When I was working as our church’s ecumenical and interfaith officer, I would frequently hear myself saying that the single most important issue to transect all of my files was that of racism. It didn’t matter what the file, racism would be woven in somewhere or everywhere. That was in my day job. At the same time, I would hear myself saying that climate change was the single most important issue of our time, and for our planet, with nothing else coming even remotely close. Moreover, it is often the case that climate change and climate extremes affect racialized communities the hardest. For example, as the permafrost turns to swamp, the Inuit suffer most as a result. As the desertification of Africa proceeds apace, migrants forced off their their ancestral lands are often marked by the colour of their skin or other us-them signs for exclusion, expulsion or other wholesale inhumanity.

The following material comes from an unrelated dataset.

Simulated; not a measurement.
{"what": "Modifying a surface, as before an etch: added Cl, on bare Pt(111)", "coverage": "4 Cl atoms in the cell, which is 5.0 per nm², or 1/3 for each (1×1) cell of the unreconstructed face", "series": "The coverage changes, through 1, 3, 4, 6, 9 and 12 in the cell.", "method": "Plane-wave PAW DFT in our DFT code, with a smooth cutoff centred on 570 eV, a shifted 4×4 mesh, a dipole correction, and Gaussian smearing of 0.2 eV, extrapolated to zero. Slabs and gases were relaxed in r²SCAN+rVV10. RPBE and rev-vdW-DF2 are single points on the r²SCAN+rVV10 structures and lattice, and of those only rev-vdW-DF2 has dispersion. The cell keeps the untreated lattice, so a modified layer can be strained. Energies have no zero-point, thermal or spin–orbit terms, and none is a barrier. Each slab's energy had a search for lower electronic states, spin-polarised ones included. Each gas is the lowest of a few shapes, in each functional's own lowest spin, which needn't be the measured ground state.", "starting_surface": "Pt₆₀, over 80.1 Å². The slab was cut from the bulk crystal, with 5 atomic layers. The lowest 2 are held at the bulk's places.", "search": "Basin hopping with short anneals, on the learned potentials PET-MAD-XS and PET-MAD-S (1.6), which have no spin, tried 8,949 structures, with the added atoms on the surface, in its bonds and beneath it. The surface's own atoms could move, but none was added or lost. A structure didn't count if a molecule had come off, if two like added atoms had bonded, if one lay among the held atoms, or if it stood over 6 Å above the starting top. DFT calculated 16 of them and relaxed 16, with PET-MAD-S choosing the optimiser's steps. The lowest in this cell needn't be the real surface's form, nor one that it can reach.", "known_errors": "This kind's check against measurements passed for structures, and missed for energies and levels. In r²SCAN+rVV10, 25 bond lengths of adatoms on metals, Si and Ge were off by a mean 1.3% (0.03 Å), and the commonest site was right in all 30 layers, though for I on Ni(100) the lowest structure was a rebuilt one, and not the measured overlayer. It overbound H, O, Cl and I on metals by a mean 12% of the bond to the free atom (0.41 eV in 14 cases, against a mark of 8%), and by 28% in the four with a halogen. On those 14, rev-vdW-DF2 erred by 12% and RPBE by 5%. They take the lowest calculated coverage, which can be below the measured one. In r²SCAN+rVV10, eight changes of a work function, ionisation energy or electron affinity were off by a mean 38% (0.51 eV, against a mark of 25%), and 11 of 12 measured signs were right. The largest error was 87% (2.6 eV), for O on diamond, where the search found a rebuilt layer that the real surface needn't have. Against nine measured enthalpies of reactions among main-group gases, the bare electronic energies were off by a mean 2% (0.16 eV) in r²SCAN+rVV10, 8% in RPBE, 5% in rev-vdW-DF2 and 2% in HSE06. Against four of tungsten's fluorides, which also lack spin–orbit coupling, r²SCAN+rVV10 overbound by a mean 7% (0.9 eV). Removal energies haven't been checked against measurements, and aren't etch rates. They can jump by several eV between coverages, with how well the hole heals. RPBE's removal energies can be far below the others'. In one test each on Si, TiN and HfO₂, relaxing the slabs in RPBE at its own volume raised them by 1, 5 and 19% (up to 0.65 eV), which closed under a fifth of that difference. A second search, twice as hard and from another seed, lowered the mean reaction energy by over 0.02 eV in none of 30 plain overlayers, and in 6 of 42 rebuilt layers, by up to 6% (and by 25% in one further case, on TaN). On the same structures and one k-point, VASP differed from our DFT code by a mean 1% in both 27 reaction energies (0.01 eV) and 13 removal energies (0.05 eV).", "doubts": ["Some of these results are doubtful; see the notes after them."], "lowest_structure_in_r²SCAN+rVV10": "The added atoms lie on the surface, and break none of its back bonds.", "reaction_energies_eV (negative is downhill)": [{"reaction": "1/2 Cl₂(g) → Cl(surface)", "mean_from_the_starting_surface": {"r²SCAN+rVV10": -1.59, "RPBE": -0.85, "rev-vdW-DF2": -1.37}, "methods_on_its_sign": "they agree", "mean_from_3_to_4_in_the_cell": {"r²SCAN+rVV10": -1.53, "RPBE": -0.67, "rev-vdW-DF2": -1.28}}, {"reaction": "Cl(g) → Cl(surface)", "mean_from_the_starting_surface": {"r²SCAN+rVV10": -2.9, "RPBE": -2.15, "rev-vdW-DF2": -2.78}, "methods_on_its_sign": "they agree"}, {"reaction": "HCl(g) → Cl(surface) + 1/2 H₂(g)", "mean_from_the_starting_surface": {"r²SCAN+rVV10": -0.63, "RPBE": 0.05, "rev-vdW-DF2": -0.51}, "methods_on_its_sign": "they disagree"}], "taking_off_an_atom": {"about": "The energy to take one atom of the surface into the gas, alone or with ligands from within 5 Å. PET-MAD-S ranked up to 12 unlike atoms that have enough within that reach, and DFT relaxed what the easiest of those left behind. That had no further search, so each value is an upper bound on its reaction's energy in this cell. A lone atom was taken from a modified site. Bonds and moves are net changes, since a like atom can drop into the hole. Only these products were tried.", "from_this_surface": [{"leaves_as": "Pt(g)", "its_unpaired_electrons_in_r²SCAN+rVV10": 2, "energy_eV": {"r²SCAN+rVV10": 6.23, "RPBE": 4.83, "rev-vdW-DF2": 6.04}, "methods_on_the_sign": "they agree", "bonds_cut": {"Pt–Pt": 9, "Pt–Cl": 1}, "net_bonds_gained_by_the_rest": {"Pt–Cl": 1}, "atoms_tried": 4, "largest_move_of_the_rest_Å": 0.67}, {"leaves_as": "PtCl₂(g)", "its_unpaired_electrons_in_r²SCAN+rVV10": 2, "energy_eV": {"r²SCAN+rVV10": 4.71, "RPBE": 2.25, "rev-vdW-DF2": 4.21}, "methods_on_the_sign": "they agree", "bonds_cut": {"Pt–Pt": 9, "Pt–Cl": 4}, "its_ligands": "It had 1 of its 2 ligands, and took 1 from other atoms.", "atoms_tried": 7, "largest_move_of_the_rest_Å": 1.66}, {"leaves_as": "PtCl₄(g)", "its_unpaired_electrons_in_r²SCAN+rVV10": 2, "energy_eV": {"r²SCAN+rVV10": 6.79, "RPBE": 3.45, "rev-vdW-DF2": 5.94}, "methods_on_the_sign": "they agree", "bonds_cut": {"Pt–Pt": 9, "Pt–Cl": 8}, "its_ligands": "It had 1 of its 4 ligands, and took 3 from other atoms.", "atoms_tried": 5, "largest_move_of_the_rest_Å": 0.23, "doubts": ["Some of these results are doubtful; see the notes after them."], "notes_on_the_results": {"doubts": ["It's magnetic in r²SCAN+rVV10 (10.6 μB over all atoms) but hardly or not at all in RPBE, so that may be r²SCAN's known excess of magnetism."]}}], "from_the_starting_surface": [{"leaves_as": "Pt(g)", "its_unpaired_electrons_in_r²SCAN+rVV10": 2, "energy_eV": {"r²SCAN+rVV10": 7.4, "RPBE": 5.82, "rev-vdW-DF2": 7.03}, "methods_on_the_sign": "they agree", "bonds_cut": {"Pt–Pt": 9}, "atoms_tried": 1, "largest_move_of_the_rest_Å": 0.11, "doubts": ["Some of these results are doubtful; see the notes after them."], "notes_on_the_results": {"doubts": ["It's magnetic in r²SCAN+rVV10 (11.0 μB over all atoms) but hardly or not at all in RPBE, so that may be r²SCAN's known excess of magnetism."]}}]}, "the_modified_layer": {"about": "All in r²SCAN+rVV10, as means over each group. For the surface's own atoms, two numbers are the values before and after the modification. Bonds are judged by distance. A back bond joins two of the starting surface's atoms, other than H and terminal groups, and counts as broken once it's 25% longer or another atom has gone into it. ICOHP (more negative for a stronger covalent bond, and not a bond energy) and the bond order ICOBI come from our DFT code's own, still provisional projection, and compare only between bonds of the same elements. Bader's charges are left out where their basins are in doubt. Löwdin's depend on the projection, and show only trends.", "added_atoms": [{"atoms": "3 Cl, bonded to 2 Pt", "height_over_those_Å": 1.96, "Bader_charge_e": -0.32, "Löwdin_charge_e": -0.25, "Cl–Pt": {"length_Å": 2.409, "ICOHP_eV": -2.09, "ICOBI": 0.31}}, {"atoms": "1 Cl, bonded to 3 Pt, in an fcc hollow", "height_over_those_Å": 1.86, "Bader_charge_e": -0.32, "Löwdin_charge_e": -0.23, "Cl–Pt": {"length_Å": 2.494, "ICOHP_eV": -1.56, "ICOBI": 0.22}}], "lowest_and_highest_added_atom_over_the_starting_top_Å": [1.79, 2.07], "mean_distance_to_the_nearest_like_added_atom_Å": {"Cl": 3.72}, "the_surface's_atoms": [{"atoms": "9 Pt, bonded to 1 Cl of the added atoms", "rise_Å": 0.05, "Bader_charge_e": [-0.05, 0.11], "change_of_Löwdin_charge_e": 0.14, "size_of_the_Hirshfeld_moment_μB": [0.18, 0], "back_bonds_an_atom": {"before": 9.0, "kept": 9.0}, "kept_back_bonds": {"to": "Pt", "length_Å": [2.782, 2.79], "ICOHP_eV": [-1.08, -1.01], "ICOBI": [0.184, 0.163]}}], "broken_back_bonds_in_the_cell": 0, "the_cell's_net_and_summed_absolute_moments_μB": {"before": [14.55, 14.5]}}, "levels_eV": {"work_function_before_and_after": {"r²SCAN+rVV10": [5.79, 5.61], "RPBE": [5.5, 5.34], "rev-vdW-DF2": [5.93, 5.64]}, "its_change": {"r²SCAN+rVV10": -0.18, "RPBE": -0.16, "rev-vdW-DF2": -0.28}}, "other_structures": {"others_that_r²SCAN+rVV10_relaxed_to_within_0.01_to_0.2_eV_a_cell": 11, "some_with_other_sites_or_bonds (which needn't be the next lowest)": [{"r²SCAN+rVV10_energy_above_this_one_eV_a_cell": 0.05, "added_atoms": "3 Cl bonded to 3 Pt, in an fcc hollow; 1 Cl bonded to 1 Pt. Broken bonds of the surface's own: 0."}]}, "structure": {"about": "Relaxed in r²SCAN+rVV10, in Cartesian Å, and without its 36 deepest atoms.", "cell": [[9.615, 0.0, 0.0], [-4.807, 8.327, 0.0], [0.0, 0.0, 29.0]], "added": ["Cl -0.83 2.77 13.12", "Cl 5.22 6.26 13.12", "Cl 0.25 7.90 13.10", "Cl 2.40 4.16 12.84"], "others": ["Pt 8.76 1.39 11.17", "Pt -3.18 5.60 11.16", "Pt -0.82 6.94 11.16", "Pt 6.42 0.01 11.16", "Pt -0.87 4.17 11.13", "Pt 4.03 6.99 11.13", "Pt 1.58 5.59 11.01", "Pt 6.37 2.76 11.00", "Pt 1.63 0.02 11.00", "Pt 1.58 2.71 10.96", "Pt 4.07 4.15 10.96", "Pt 3.98 1.42 10.94", "Pt 8.01 0.01 8.96", "Pt -1.61 5.56 8.96", "Pt 0.81 6.92 8.81", "Pt 0.79 1.41 8.77", "Pt 5.59 4.18 8.77", "Pt -1.60 2.78 8.75", "Pt 5.60 6.94 8.75", "Pt 0.78 4.18 8.74", "Pt 3.20 5.57 8.74", "Pt -1.60 8.31 8.72", "Pt 5.62 1.38 8.72", "Pt 3.20 2.78 8.66"]}, "second_search": {"method": "A random sample of series was searched again, twice as hard and from another seed, with the same DFT. The rest of this record is the first search's.", "lowest_structure_in_r²SCAN+rVV10": "The added atoms lie on the surface, and break none of its back bonds.", "mean_energy_of 1/2 Cl₂(g) → Cl(surface), eV": {"r²SCAN+rVV10": -1.59, "RPBE": -0.85, "rev-vdW-DF2": -1.37}, "change_of_the_work_function_eV": {"r²SCAN+rVV10": -0.18, "RPBE": -0.16, "rev-vdW-DF2": -0.28}}, "notes_on_the_results": {"doubts": ["Of the starting surface: It's magnetic in r²SCAN+rVV10 (14.5 μB over all atoms) but hardly or not at all in RPBE, so that may be r²SCAN's known excess of magnetism."]}, "run_times": ["r²SCAN+rVV10 relaxation of the starting surface in our DFT code, with other functionals' single points (60 atoms): 2,117 s on 16 vCPUs (AMD EPYC).", "r²SCAN+rVV10 relaxations of a gas in our DFT code, with other functionals' single points, 7 runs (1 to 5 atoms): 29 to 3,098 s each on 8 vCPUs (AMD EPYC, Intel Xeon).", "relaxations with the treatment undone, on the learned potential PET-MAD-S (1.6): 30 s on 32 vCPUs (AMD EPYC).", "r²SCAN+rVV10 relaxations of the surfaces that products leave behind, in our DFT code, with other functionals' single points, 2 runs (59 atoms): 1,170 to 3,969 s each on 32 vCPUs (AMD EPYC).", "basin hopping on the learned potentials PET-MAD-XS and PET-MAD-S (1.6), 4 runs (64 atoms): 419 to 1,082 s each on 16 vCPUs (AMD EPYC, Intel Xeon).", "r²SCAN+rVV10 relaxations of a coverage's candidates in our DFT code, with other functionals' single points, 2 runs (64 atoms): 10,343 to 11,565 s each on 32 vCPUs (AMD EPYC)."]}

By coincidence, the other day, on the CBC, I saw an interview with the UBC’s Prof. George Hoberg. I pretty much agree with his assessment of the various party positions vis-a-vis climate change and what each one proposes to do about it. Check out his analysis. Fair? Fair. For further reading, consider Stewart Elgie’s work in environmental and economic sustainability at the so-called Smart Prosperity Institute. Fascinating read.
Anyway, while my discomfort with the Liberals had me hemming and hawing, the straw which broke this camel’s back was that of Mr. Trudeau’s astonishingly inept handling of the SNC-Lavelin affair and his cutting adrift Ms. Jody Wilson-Raybould and Ms. Jane Philpott amidst great wafts of stench and ooze of sleaze. I’d had enough.
The Liberal government had shown great tactical intelligence in handling the Nafta talks. I never understood why the SNC-Lavelin file should have proved so daunting and gone so completely off the rails. My suspicion is that it was one person’s hubris. Note, this was all before the blackface scandal which made me queasy all over again.
So I made the calls, said some goodbyes, and joined the Greens. Federal and provincial. My reasoning, imperfect as it may be, is this: none of the political parties of our day suits me entirely. Where are the Teals when we need them? My choice is simply based on the belief that the climate change file trumps all others and Ms. May is the best communicator and proponent for action. I miss the teal days of Lewis, Kierans and Camp on Peter Gzowski’s Morningside.
I think it fair to say that, of all of the leaders, Ms. May has the best grasp of issues and the greatest depth of understanding relative to the climate change file. She is by far the most informed on her feet. To be clear, I have absolutely no illusions about the Greens coming to power anytime soon. I do think, however, that they’d make the best partner for a minority Liberal government. Right now, the Norwegian Poling Gnomes are predicting a minority—maybe even majority—Liberal government but we still have four weeks to go, swamps to traverse and mud to fling.
So here we are. The teal of my world is a little greener than I might have predicted four years ago. And I’m a little annoyed. Discomfited. Grumpy. OK, angry! And while I’m not always sure there’s a lot of cause for optimism, I believe I’m called to hope and to participate in those mechanisms which advance some reason for hope. So…
I gotta get the sign up.
André Lavergne — writing from a settler-descendant’s home on the traditional lands of the Neutral, Anishnaabe, and Haudenosaunee peoples on the Haldimand Tract (1784).